It was the claimant who raised first the question of ADR on 27 April 2023. This was followed by a further offer that would have had significant benefits to the third defendant had it been accepted. Critically the third defendant chose not to engage with the offer and was unspecific about the form of ADR she proposed. The letter of 7 June 2023 adds little because the third defendant decided to refer back to ADR on the day the offer made on 24 May 2023 expired without having responded to the offer. The claimant was entitled to know what view the third defendant took of the offer before committing himself to a form of ADR.

(5)

The merits of the claim were weighted heavily in favour of the claimant.
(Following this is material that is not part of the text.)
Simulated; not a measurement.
{"formula": "LaY14Sc", "space_group": "P4/mmm", "property": "orbital make-up of the electronic states", "method": {"name": "r²SCAN, with Löwdin's projections of the states", "program": "our DFT code", "known_error": "In our tests on 61 crystals, our DFT code and VASP agreed within 0.05 eV on a centre and 1 point on a share nine times in ten, but another choice of orbitals often changes a share by 10 to 60% of itself, and typically moves a centre by 0.1 eV, or by 0.3 for an early metal's d and 0.7 for a metal's p."}, "notes": ["Our DFT code projects the states on free atoms' orbitals, made orthogonal by Löwdin's method, and our own script averages over energy, so counts and shares are approximate.", "The remaining notes are on the crystal's structure and ground state.", "r²SCAN can give a metal moments that are too large, or that the real one lacks, and can choose the wrong order."], "values": {"filled_shells": null, "shares_at_the_fermi_level_percent": null}, "structure": {"cell": {"a": 7.24, "c": 10.154}, "sites": [["La", "1a", 0, 0, 0], ["Y", "1b", 0, 0, 0.5], ["Y", "1d", 0.5, 0.5, 0.5], ["Y", "2e", 0, 0.5, 0.5], ["Y", "2f", 0, 0.5, 0], ["Y", "8r", 0.2536, 0.2536, 0.2477], ["Sc", "1c", 0.5, 0.5, 0]], "relaxed_in": "r²SCAN", "starting_structure": "a calculated one from the Alexandria database"}, "ground_state": {"method": "r²SCAN", "program": "our DFT code", "energy_above_hull_meV_per_atom": 84, "magnetic_order": "ferrimagnetic"}, "notes_on_the_results": {"notes": ["A run for this analysis departs from the ground state's: a moment differs by 0.72 μB. So one of the two isn't converged, or they are in different states. For that reason its figures, which follow, don't count as the crystal's values. Filled states per atom, of the shells that this analysis covers, with their centre, and in brackets their mean energies around the 10% and the 90% mark: La 5d, 2.7 electrons at −0.97 eV (−2.06 to −0.22); La 4f, 0.1 electrons at −0.36 eV (−1.19 to −0.04); Y 4d, 2.1 electrons at −0.85 eV (−1.95 to −0.14); Sc 3d, 1.6 electrons at −0.68 eV (−1.71 to −0.07). Energies are from the Fermi level, and states are counted down to −12 eV, or −17 for La 5d, Y 4d and Sc 3d. A shell may have gaps between its marks, and a little weight in a distant band can pull either one far out. The d shells of La, Y and Sc are wide enough to take in part of their neighbours' states, so their counts can be too high. The f shell of La is empty in the free atom, so what is counted in it is mixed in from other states, and depends much on the projection.", "A run for this analysis departs from the ground state's: a moment differs by 0.72 μB. So one of the two isn't converged, or they are in different states. For that reason its figures, which follow, don't count as the crystal's values. States at the Fermi level, per eV and per atom of each element: La 5d 0.821, La 4f 0.211, Y 4d 1.246 and Sc 3d 1.914. So the states there are 4% La 5d, 1% La 4f, 75% Y 4d, 8% Sc 3d and 12% in other orbitals. The d shells of La, Y and Sc are wide enough to take in part of their neighbours' states, so their shares can be too high. All the states, of both spins, per eV and atom: 1.452 at the Fermi level. Below it they average 1.560 over 0.3 eV and 1.236 over 1.5 eV, and above it 1.735 and 1.601. Within 1.5 eV of the Fermi level, and averaged over about 0.1 eV, that density is highest (1.79) at +0.10 eV. It is lowest (0.91) at −1.15 eV."]}, "run_times": {"this_property": ["Our DFT code, r²SCAN single point with density of states, 4 runs (16 atoms, 567-point k-mesh for the density of states, spin-polarised): from 2.2 min (100 k-points) to 4.7 min (384 k-points) on 16 vCPUs (AMD EPYC), summing to 13 min."]}}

The third defendant knew of the basis upon which the claim was made from the claimant’s letter before claim and the follow-up letter from Russell Cooke and had a clear idea of the evidence that was relied upon from the first defendant’s letter to the Probate Registry dated 30 December 2018. The third defendant had no positive evidence to rely upon of any weight or value. Instead of leaving it to the claimant to prove his claim, she actively opposed it and by doing so took her chances albeit she had no positive case.

26.

Nevertheless, the claimant’s failure to engage more positively with ADR and in particular mediation, ENE or Chancery FDR in April 2023 without providing any explanation is surprising.

27.

I have concluded that the claimant’s conduct was not such as to warrant a deduction from his costs. In reaching that conclusion I have in mind in particular (a) the fact that the claimant made most of the running in relation to settlement (b) the third defendant’s behaviour in her conduct of the claim and (c) the strong merits of the claim which either were known or should have been known to the third defendant and (d) the late stage at which the third defendant expressed a willingness to engage in ADR. Although the claimant did not explain his position in April and May 2023 it would not have been unreasonable to have concluded that the additional cost of mediation was not warranted. I do not consider that on the facts of this case it can be said that silence on the part of the claimant amounted to a refusal to undertake mediation (or some other form of ADR).

Part 36

28.

I turn to the effects of the Part 36 offer. I must first consider whether it is unjust to make the orders referred to at CPR rule 36.17(4) by considering all the circumstances of the case including the factors mentioned in CPR rule 36.17(5). The burden is on the third defendant to show that it is unjust.

29.

Taking the factors in turn:

(1)

The terms of the Part 36 offer were realistic and accorded with the merits of the claim. The claim was strong. The third defendant would have been better off had she accepted the offer.

(2)

The offer was made well before the claim was issued. As I have pointed out the third defendant had various options open to her. She chose to actively oppose the claim and counterclaim for a grant based upon an intestacy.

(3)

The third defendant had sufficient information when the offer was made to decide what course of action to adopt. The third defendant had seen the letter from the first defendant (who did not benefit under thew will_ to the Probate Registry and was aware of the case he made and the claimant’s case. Interestingly the third defendant was slow to follow up enquiries and made her application for a third party disclosure order very late on. The Verisona Law file when it was produced strongly supported the claimant’s case.

(4)

The claimant provided a response to EA Neary’s reply to the offer. There is no sense in which the claimant withheld information. He was not an executor under the will and in no better position than the claimant to obtain documents.

(5)

The offer was a genuine attempt to settle the claim without proceedings being issued.

30.

I do not consider it is unjust to apply the effects of CPR rule 36.17.

31.

I accept the claimant’s submissions that the appropriate order is that the third defendant should pay:

(1)

the claimant’s costs of and incidental to the claim on the standard basis until the expiry of the Relevant Period and on the indemnity basis to the date of the court’s order consequent upon this judgment;

(2)

interest on those costs at 4% above base rate from the date they were incurred to the date of payment;

(3)

an additional sum of 10% of the assessed costs.

32.

I invite the claimant to file an order which reflects this decision.